Each month, we post a series of blogs around a common topic. This month, Sarang Kang and Lynn Turnage are curating a blog series on faith formation. We’ll hear from various people who are involved in faith formation personally, professionally, and perseveringly. How has your faith been formed? How has your faith formed you? We invite you to join the conversation on Facebook and Twitter!
by Sarah Dianne Jones
My earliest memory is of being four years old in Sunday school. It was there that I not only learned about Noah and the ark, Moses and the burning bush, and the Easter story, but also the importance of sharing my animal crackers with my friends, the need to say please when asking for the out-of-reach toy, and how much fun it was to be at church. Growing up, the church supported and loved me in ways that I’m just now realizing instilled my love for the church.
It was at church that there was a community that cared – deeply cared – about the ways I was growing and learning. The congregation wanted to know about the latest book I was reading, read the “newspapers” that my friends and I made in Sunday School about the things that we were learning about, came to my school events, and taught me what it was to be fully surrounded and loved by a community in the name of Jesus Christ.
This community raised me up in the faith, and I went to college assured of my place in the church. I had given the church my whole self, and in exchange my whole self had been shaped by the church. College was my chance to figure out what kind of relationship church and I would have, and I jumped in feet first, full of excitement. In college, I engaged with multiple congregations, each of which offered different experiences that helped to expand and deepen my faith. It was in the moments of great joy that I could celebrate in community, and in the moments of pain I learned to lean on the faith of others to hold me up when my faith felt weak.

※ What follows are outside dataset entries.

Calculated properties

crystal  case  method  remark  adsorption energy of the intact molecule, negative when bound [eV]
methylated amorphous SiO₂ with 2.8 × 10¹⁴ Si-CH₃/cm² and 1.4 × 10¹⁴ OH/cm² (SiOCH model)  RuO4 adsorbed on a full inhibitor layer of pivalic acid (bound by tBuCOOH + OH* → C5H9O2* + H2O; 0.7 per nm²), lateral cell area: 1.45 nm²  optB88-vdW//r²SCAN+rVV10  not checked against measurements; one patch of a glass that a learned potential made; the slab may have a lower form  -0.71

the reaction MoO2(CH3)F* → MoO2F* + CH3* on Mo(110) | rev-vdW-DF2 (remark: this method puts whole depositions too far uphill) | reaction energy E<sub>rxn</sub>, non-interacting separate adsorbates -0.57 eV
clean Ru(0001), reaction Hf(NMe2)4 → C8H23HfN4* + H* (by C-H scission; Hf(NMe2)4 = tetrakis(dimethylamido)hafnium) at a full inhibitor layer of butanal (bound by butanal → C4H7O* + ½ H2; 3.8 per nm²), 1.57 nm² periodic slab model | r2SCAN+rVV10 (remark: not checked against measurements; a product has no bond to the surface, and might desorb) | ΔE, separated reactants → adsorbed products 0.03 eV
## monoclinic Ni3PtPdGeSi3 (space group Pm)
r2SCAN meta-GGA results
average volume per atom: 13 Å³ per atom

Simulation summary

[DFT (r2SCAN)] YCu2Al5 in #71: density = 4.37 g cm⁻³, energy relative to competing phases = 12 meV per atom, E_coh = 4.11 eV atom⁻¹, total density of states (TDOS) at EF = 0.27 per eV per atom
[DFT (r2SCAN)] Li8MgNi in #166: density = 1.19 g cm⁻³, energy relative to competing phases = 10 meV per atom, E_coh = 1.92 eV atom⁻¹, total density of states (TDOS) at EF = 0.49 per eV per atom
[DFT (r2SCAN)] ilmenite-type zinc metagermanate in #148: density = 6.25 g cm⁻³, energy relative to competing phases = 16 meV per atom, E_coh = 4.50 eV atom⁻¹
[DFT (r2SCAN)] Sn3V4O16 in C2/m: density = 4.36 g cm⁻³, energy relative to competing phases = 39 meV per atom, E_coh = 5.39 eV atom⁻¹
[r²SCAN+U] Bi2NiO6 in #150: density = 8.42 g cm⁻³, energy relative to competing phases = 82 meV per atom
[DFT (r2SCAN)] CoNiSb in #216: density = 8.26 g cm⁻³, energy relative to competing phases = 200 meV per atom, E_coh = 3.95 eV atom⁻¹, total density of states (TDOS) at EF = 0.85 per eV per atom
[r²SCAN+U] Na2FeAlO4 in #7: density = 3.08 g cm⁻³, energy relative to competing phases = 28 meV per atom
[r²SCAN+rVV10] BSb in F-43m: density = 6.14 g cm⁻³, E_coh = 4.25 eV atom⁻¹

r2SCAN-D4//ωB97X-D3(BJ) gives the gas-phase dissociative electron attachment e⁻ + Se(NCO)2 → Se(NCO) + NCO⁻ (remark: not checked against measurements) a thermodynamic threshold (T = 0 K) of -0.97 eV.
HSE06-D3(BJ)//r2SCAN+rVV10 predicts that the reaction N-H* + MoO2Cl2 → N-MoO2Cl* + HCl on AlN(0001) with 75% of the surface Al atoms bearing NH₂ and 25% bearing NH₃ (1.00 nm² periodic slab model) (remark: r2SCAN+rVV10 missed its lab check on barriers; a higher saddle may lie on the way; a lower path may exist; other bonds change too; the polar slab has an unscreened field; the saddle may be that of another motion) has a ΔETS (vs. separated reactants) of -0.33 eV.
r2SCAN+rVV10 gives the reaction Al(CH3)3* → Al vacancy + Al(CH3)3(g) at a top Al atom (originally bonded to 2 O and 2 F) on amorphous Al2O3 with 7.2 F per nm² (1.11 nm² cell) (remark: not checked against measurements; a state may be metastable; one patch of a glass that a learned potential made; the surface is metastable, as it has a lower form) an E_des of the etch product of 1.52 eV.
scalar-relativistic Hartree-Fock predicts that a two-atom system of uncharged Ga and Zr in free space (unrestricted formalism, lowest electronic state obtained) (remark: unlike r2SCAN's) has a number of excess majority-spin electrons at a distance of 0.35 Å of 3, a number of excess majority-spin electrons at a distance of 0.4 Å of 3, a number of excess majority-spin electrons at a distance of 0.7 Å of 5, a number of excess majority-spin electrons at a distance of 0.8 Å of 5, a number of excess majority-spin electrons at a distance of 0.9 Å of 5 and a number of excess majority-spin electrons at a distance of 1.1 Å of 3.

| Compound | Method | 200 °C forward rate constant, log10(k/s⁻¹) | 300 °C forward rate constant, log10(k/s⁻¹) | 400 °C forward rate constant, log10(k/s⁻¹) | log₁₀(k_−1/s⁻¹), reverse step, per site with θ = 1 for each reacting adsorbate, T = 300 °C | log10 of the reaction probability per gas-surface collision at 300 °C |
|---|---|---|---|---|---|---|
| reaction Mo((CH3)3CN)2(N(CH3)2)2* → Mo((CH3)3CN)(N(CH3)2)2* + (CH3)3CN* on Mo(111) | harmonic transition-state theory on RPBE//rev-vdW-DF2 | 12.3 | 12.4 | 12.5 | -12.4 | -8.6 |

Computed values

Crystal & System & Theory & Remark & Result \\
\hline
interstitial H near the interface of amorphous Al2O3 on amorphous InGa3Zn2O8 & 1.9 Å into the amorphous Al2O3 from interface 1, bonded to 1 O at charge +1, bonded to 1 Ga at charge -1 & HISS & one site in one model; one charge is only metastable; its depth differs with its charge; the same calculation in HSE06 missed its lab check & (+1/-1) charge transition level above the VBM of amorphous InGa3Zn2O8 4.09 eV \\
interstitial hydrogen near the interface between amorphous HfO2 and the underlying amorphous InGa3Zn2O8 & 3.8 Å into the amorphous HfO2 from interface 2, bonded to 1 O at charge +1, bonded to 3 Hf at charge -1 & HISS & one site in one model; one charge is only metastable; the same calculation in HSE06 missed its lab check & (+1/0) charge transition level above the VBM of amorphous InGa3Zn2O8 6.23 eV \\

As college came to a close, I needed to find what was next. The natural next step was to participate in the Young Adult Volunteer (YAV) program, as it was a mission of the Presbyterian Church (USA) that would offer intentional growth opportunities that I had yet to experience. What better way to spend more time thinking about vocational discernment and figuring out what my next steps were? I was thrilled to be matched with the Washington, D.C. site, but almost immediately after accepting the placement, my brain filled with questions.
Was my faith strong enough to do this? What about my experience? Will 22 years of living in the suburbs have prepared me at all to live in a city? Have mission trips, Vacation Bible Schools, Montreat conferences, and countless Bible studies prepared me to live into this experience in the way it deserves?
I needn’t have worried. My experiences had not given me a history in working in situations like I do now in DC, but that did not mean that I wasn’t prepared. My faith had been formed and tested by the same community that still loved me. It’s not perfect, but it never will be. The important part is that I have seen the evidence for a strong community to surround you. My YAV year could not have been as meaningful, challenging, and fulfilling had I not been reminded over and over again throughout my faith journey of my place in the community of Jesus Christ.
Sarah-Dianne Jones is a Birmingham, Alabama native who graduated from Maryville College in 2016. She is currently serving as a Young Adult Volunteer in Washington, DC, where she works with NEXT Church and New York Avenue Presbyterian Church.